The absurd argument that gay marriage is a threat to “traditional” marriage is not new but it holds even less weight than usual in South Dakota. The Department of Health’s Vital Statistics Reports reveal that the number of marriages is decreasing while divorces increase in the state. Considering gay couples are barred from any form of legal relationship it would be hard to defend how they are threatening heterosexual marriage.

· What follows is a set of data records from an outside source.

Simulation summary

Z-phase TaCrN (space group P4/nmm, no. 129), under biaxial strain of +1% in the (100) plane | hybrid DFT (HSE06) | lowest zone-center optical phonon frequency (negative if imaginary): 112.1 1/cm
NiAuIn (space group Imma, no. 74) | hybrid DFT (HSE06) | atomic volume: 18.4 A^3/atom
α-ThSi2-type lanthanum disilicide | DFT (PBEsol) | lowest zone-center optical phonon frequency (negative if imaginary): 113.0 1/cm
SnGeSi (space group P$\bar{3}$m1, no. 164) | GFN1-xTB (tight binding) | atomic volume: 26.0 A^3/atom
Cd$_{2}$Sn$_{3}$O$_{8}$ (space group C2/m, no. 12) | vdW-DF3-opt2 | computed direct gap E$_{g}$,dir: 1.088 eV
AuInPd2 (space group Pmm2) | PET-OMAD-S (machine-learned potential) | lowest zone-center optical phonon frequency (negative if imaginary): 72.08 1/cm
TaNbNi (space group Ima2, no. 46) | SCAN | mean density of states in a window of roughly ±0.2 eV centred on E$_{F}$: 1.008 states/eV per atom
Ti3Ga (space group Pm-3n) | MS2 | mean density of states in a window of roughly ±0.2 eV centred on E$_{F}$: 1.209 states/eV per atom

{"formula": "(10-11) ScVO3 surface", "sg": "R-3", "case": "film 8.5 angstroms in thickness", "xc": "DFT-HSE06", "theoretical band gap Eg [eV]": 2.57}
{"formula": "CuHfNS", "sg": "R-3m", "case": "(11-20) surface, 5.4 Å film", "xc": "DFT-r2SCAN", "theoretical band gap Eg [eV]": 0.66}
We ran r2SCAN meta-GGA on KBeB3N4 (Pmc21) and found that its Λ_50 at 300 K (phonon BTE, r2SCAN) is 20.9 nm, its direction-averaged phonon thermal conductivity of the isotopically pure crystal at 300 K from the Boltzmann transport equation with r2SCAN is 23.89 W m-1 K-1 and its proportion of heat-carrying phonon scattering due to four-phonon interactions in an r2SCAN BTE calculation at 300 K is 9 %.

We ran r2SCAN meta-GGA on La2O2Te (I4/mmm) (temperature: 300) and found that its Λ_50 at 300 K (phonon BTE, r2SCAN) is 25.8 nm.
[r²SCAN] zirconium titanium vanadium oxide Zr₇TiV₁₆O₅₆ (R3̄, rhombohedral): bulk modulus B = 25 GPa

At the vdW-DF2 level, Ca₂RhF₈ (space group No. 12) shows a calculated band gap E_g of 0.00 eV. At the MACE-MPA-0 (machine-learned potential) level, a neutral Al-on-Ge antisite in GeAl2O4 (space group Ama2) (42-atom cell, from the pure elements) shows a defect formation enthalpy ΔH_f of -1.83 eV.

Computed values

HSE12 gives the lutetium silver oxide Lu3AgO6 (space group P-1) a θD from elastic constants of 407.1 K. HSE06 predicts that the Au-Ag-In compound Au4AgIn (space group C2/m) (uniaxial strain ∥ [001]: +1.6%, transverse dimensions constant) (remark: without LO-TO splitting) has a highest Γ-point phonon frequency of 139 cm^-1. PBEsol predicts that Ca2SeS2 (space group C2/m) has a cell volume per atom of 23.1 A^3/atom. GFN1-xTB (tight binding) predicts that 3R-WS2 (space group R3m) (+3.6% shear strain between [11-20] and [1-100]) has a calculated band gap Eg of 1.82 eV. In experiments on unstrained WS2 (3R, R3m), the optical gap is 2.07 eV. HSE06 predicts that the scandium nickel fluoride ScNiF6 (space group R-3) (remark: without LO-TO splitting) has a highest Γ-point phonon frequency of 650 cm^-1. PBEsol predicts that lead dioxide (space group I4/m) (uniaxial strain ε = -1.5% along [110]) has a wavenumber of the lowest-lying optical phonon at the Brillouin zone centre (negative if imaginary) of 46.48 cm^-1. LDA predicts that ZrGa (space group P4/mmm) has an E_f of -0.59 eV atom⁻¹. DD-RSH-CAM gives the magnesium cadmium zinc telluride MgCdZn2Te4 (space group I-42m) a calculated Eg (direct) of 2.458 eV. GFN1-xTB (tight binding) predicts that Al4PAs3 (space group Pm) has a cell volume per atom of 21.5 A^3/atom. MACE-MPA-0 (machine-learned potential) gives the magnesium cadmium vanadium oxide MgCdVO4 (space group Cm) a bulk elastic modulus of 110 GPa. r2SCAN predicts that MgHg4STe4 (space group I-4m2) (+1.5% biaxial strain parallel to (001)) (remark: doubtful: the gap is so narrow that the bands may be crossed or inverted) has a calculated Eg (direct) of 0.127 eV. BEEF-vdW gives vanadium ditelluride (space group R3m) a net magnetization of 0.33 μB/atom. PBEsol predicts that the V-Pd-Zn compound VPd2Zn (space group Fmmm) has a cell volume per atom of 13.9 A^3/atom. MS-B86bl gives the titanium platinum silicide Ti2PtSi2 (space group P4/mbm) a density of electronic states g(E) within roughly 0.2 eV on either side of the Fermi level of 0.595 states/eV per atom. EAM (force field) gives NiAgCu2 (space group P2/m) a cell volume per atom of 13.3 A^3/atom. r2SCAN gives the Mg-Pt-Al compound MgPt2Al (space group P4/mmm) (remark: without LO-TO splitting) a highest Γ-point phonon frequency of 340 cm^-1.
DFT results

Formula & Symmetry & System & Functional & Remark & Result & measured \\
\hline
GaGe2Sb & I-42d & (114) surface & r²SCAN+rVV10 & - & surface energy 0.9 J m-2 & - \\
TiP3N6 & P2_12_12 & - & r²SCAN+rVV10 & - & maximum local magnetic moment 0.67 Bohr magnetons; magnetization 0.00 T; magnetic energy difference ΔE = E_other − E_FM (lowest-energy other order) -2 meV per magnetic atom & - \\
TiMoSi2 & Pnma & - & r2SCAN meta-GGA & - & ρ 5.80 g/cm³; formation energy with respect to competing phases 186 meV atom⁻¹; cohesive energy E_c 5.37 eV per atom; density of states at the Fermi level 0.56 per eV per atom & - \\
Si2O3F2 & P321 & - & r2SCAN meta-GGA & - & incompressibility 15 GPa & - \\
Mn4TiTc3O12 (01-15) & R3c & - & r²SCAN+U & may be polar & surface energy 1.5 J m-2 & - \\
calcite-type SrCO3 & R-3c & - & r2SCAN meta-GGA & - & shear modulus μ 22 GPa; Young's modulus (Y) 59 GPa & SrCO3 (strontianite (aragonite type), Pnma): shear modulus = 32 GPa (single crystal, 298 K, aggregate from single-crystal stiffnesses, Brillouin spectroscopy) \\
PdSeO3 (palladium selenite) & P2_1/m & - & r²SCAN+rVV10 & - & average volume per atom 15 Å³/atom & volume = 15.14 Å³/atom (193 K, diffraction) \\
PmP2O6Br & C2/m & - & r²SCAN+rVV10 & - & average volume per atom 15 Å³/atom & - \\
CaRu2Se5 & Cmc2_1 & - & r2SCAN meta-GGA & - & E_f -0.9 eV per atom & - \\
MgAgSb (magnesium silver antimonide) & F-43m & - & r²SCAN+rVV10 & - & shear modulus μ 22 GPa; Young's modulus (Y) 59 GPa & MgAgSb (I-4c2): Young's modulus = 55 GPa (polycrystal, nanostructure, indentation) \\
Ba2HfO4 & I4/mmm & - & the RPA on formation and cohesion (on r²SCAN's orbitals) & - & RPA-calculated E_form -3.45 eV per atom; RPA atomization energy per atom 6.27 eV per atom & - \\
Mn2VI6 & Pnnm & - & r²SCAN+U+rVV10 & - & maximum local magnetic moment 4.60 Bohr magnetons; magnetization 0.00 T; magnetic energy difference ΔE = E_other − E_FM (lowest-energy other order) -9 meV per magnetic atom & - \\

First-principles data

Calculations on a Si dopant on a B site (Si_B) in Tl3BSe3 (P2_1/m) with r2SCAN+rVV10 with HSE06 band edges yield a transition level above valence band (+1/0) of 0.66 eV, a transition level below conduction band (+1/0) of 0.57 eV, a transition level above valence band (0/-1) of 0.68 eV and a transition level below conduction band (0/-1) of 0.55 eV.
With r2SCAN+rVV10, we obtain for the (100) SnPb3Te4 surface (Pm-3m) (top layer PbSnTe2, then Pb2Te2, from the bulk band edges) an electron affinity of 3.8 eV.
With r2SCAN meta-GGA, we obtain for the (001) surface of ScNiRu (Imma) (ending in half a plane of Ni over Sc) an outer atoms move out from slab middle (Ni) of -0.20 Å.
With HSE06 hybrid DFT, we obtain for the H-Te pair (H_i–Te_As) in CuAu-I ordered In0.5Ga0.5As (ordered arrangement of the alloy atoms) (remark: shallow levels aren't counted) a highest stable charge of 2 e.
Calculations on SnAg2Te2S (Cmc2_1) with r2SCAN+rVV10 with HSE06 band edges yield a p type limit above valence band of -0.17 eV.
Calculations on Sb vacancy in Ba3Sb2O (Pbam) (site 4h at 0.11 0.98 0.5) with HSE06 hybrid DFT (remark: further charges may be stable) yield a transition level above valence band (+1/0) of 0.85 eV and a transition level below conduction band (+1/0) of 0.11 eV.
With r2SCAN meta-GGA, we obtain for the H-F pair (H_i–F_O) in m-hafnium(IV) oxide a transition level above valence band (+2/0) of 2.96 eV and a transition level above valence band (0/-2) of 4.71 eV.
Calculations on MgNiO2 (I41/amd) with r2SCAN+U yield a formation energy of -2.2 eV per atom.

First-principles data

Task: estimate the PET-OMAD-S (machine-learned potential) result for CsVOBr2Cl2 (space group C2).
Answer: Debye temperature Θ_D from the average sound velocity 105.5 K

Q: What does DFT-LDA give for CdHg4Se3Te2 (space group Imm2) (+1.6% biaxial strain in the (001) plane, other dimensions held)?
A: The calculated bandgap is 0.00 eV.

Q: What does DFT (PBEsol) give for Mg4GeSe5 (space group I4/m) (+1.5% biaxial strain in the (001) plane, other dimensions held) (remark: without LO-TO splitting)?
A: The highest Γ-point phonon frequency is 214 cm^-1.

Q: What does MACE-MPA-0 (machine-learned potential) give for Ti3TaC (space group Pm-3m)?
A: The Voigt–Reuss–Hill shear modulus is 56.22 GPa, the Young's modulus (Voigt–Reuss–Hill average) is 150.1 GPa, the elastic tensor component C11 is 222.1 GPa, the elastic tensor component C12 is 116.0 GPa, the elastic tensor component C44 is 58.47 GPa and the Hill-averaged Poisson ratio is 0.335.

Task: estimate the DFT (PBEsol) result for ordered Cd0.5Hg0.5Se (space group I-42d) (remark: doubtful: two programs disagree under PBEsol).
Answer: mean linear expansion coefficient α at 300 K 2.659 ×10⁻⁶ K⁻¹

Task: estimate the DFT (PBEsol) result for ZnAgAsO4 (space group Cmcm).
Answer: m_e* 0.25 mₑ

Task: estimate the PET-OMat-S (machine-learned potential) result for ordered Sr0.5Ca0.5S (space group R-3m).
Answer: lowest ω_opt(Γ) (< 0 if imaginary) 123.2 cm^-1, average lattice thermal conductivity at 300 K 7.016 W m-1 K-1, in-plane (⊥ c) lattice thermal conductivity at 300 K 7.364 W m-1 K-1, lattice thermal conductivity parallel to c (300 K) 6.322 W m-1 K-1 and mean phonon thermal conductivity κ_ph at 300 K, excluding phonon-isotope scattering 7.160 W m-1 K-1

Task: estimate the r2SCAN meta-GGA result for rubidium niobate (space group R3m).
Answer: lowest ω_opt(Γ) (< 0 if imaginary) 164.5 cm^-1

Task: estimate the r2SCAN+rVV10 result for hexagonal Mn3Ge (space group P6_3/mmc) (+2.4% biaxial strain in (0001), no Poisson relaxation).
Answer: magnetic moment 2.74 Bohr magnetons per atom
Experimentally, unstrained Mn3Ge (D0_22, I4/mmm) has a saturation moment per atom of 0.23 μB (298 K, composition Mn3.4Ge).

Q: What does DFT (PBEsol) give for ordered Cs0.5Rb1.5CoO2 (space group Amm2)?
A: The lowest ω_opt(Γ) (< 0 if imaginary) is -65.43 cm^-1.

Q: What does HSE06 hybrid DFT give for ScTa3Zr2 (space group P-62m) (same cell size and shape as ScHf3Zr2)?
A: The N(E) within ~0.2 eV of E_F is 0.924 states/eV per atom.

Task: estimate the DFT (PBEsol) result for Ti8Hg (space group I4/mmm) (remark: without LO-TO splitting).
Answer: highest Γ-point phonon frequency 268 cm^-1

Task: estimate the HSE06 hybrid DFT result for Ca3TaN3 (space group Cmcm).
Answer: calculated E_g (direct) 1.216 eV

Q: What does r2SCAN meta-GGA give for tetragonal silver cadmium iodide (space group I-42m)?
A: The volume per atom is 38.5 A^3/atom.

Task: estimate the r2SCAN+SOC result for HfGa2 (space group P6/mmm).
Answer: ΔH_f -0.38 eV per atom

Q: What does evGW@r2SCAN give for RbCdTlCl6 (space group P312) (same cell size and shape as CsCdTlCl6)?
A: The calculated E_g (direct) is 5.816 eV.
We ran r²SCAN on C2 Ge1 Si7 Sn2 in Cm and found that its average Ge nearest-neighbor distance is 2.322 Å and its average Sn nearest-neighbor distance is 2.221 Å.
When ordered Ge1.5Si3.5C in Cm is calculated with r²SCAN, the average Ge nearest-neighbor distance is 2.130 Å.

Finding coverage of gay rights issues in South Dakota is quite difficult but Equality North Dakota brings some news now that the legislative session is over. Three pieces of legislation pertaining to the LGBT community were introduced but only one passed. The two that failed would have addressed housing discrimination and the definition of domestic abuse. Bullying of LGBT youth has jumped to national attention over the last few years—especially 2011—so it is good news that “the anti-bullying bill that finally passed was SB 130. The bill requires all school districts that already have not done so to adopt an anti-bullying policy. Currently there are 12 school districts that still do not have a policy. The bill also stimulates [sic] what should be in the policy – cyber bullying is one of the provisions. The bill does not require identifying any protected classes of students.”
- Can same-sex couples marry in South Dakota? No.
- Are there any legal union options for same-sex couples in South Dakota? No.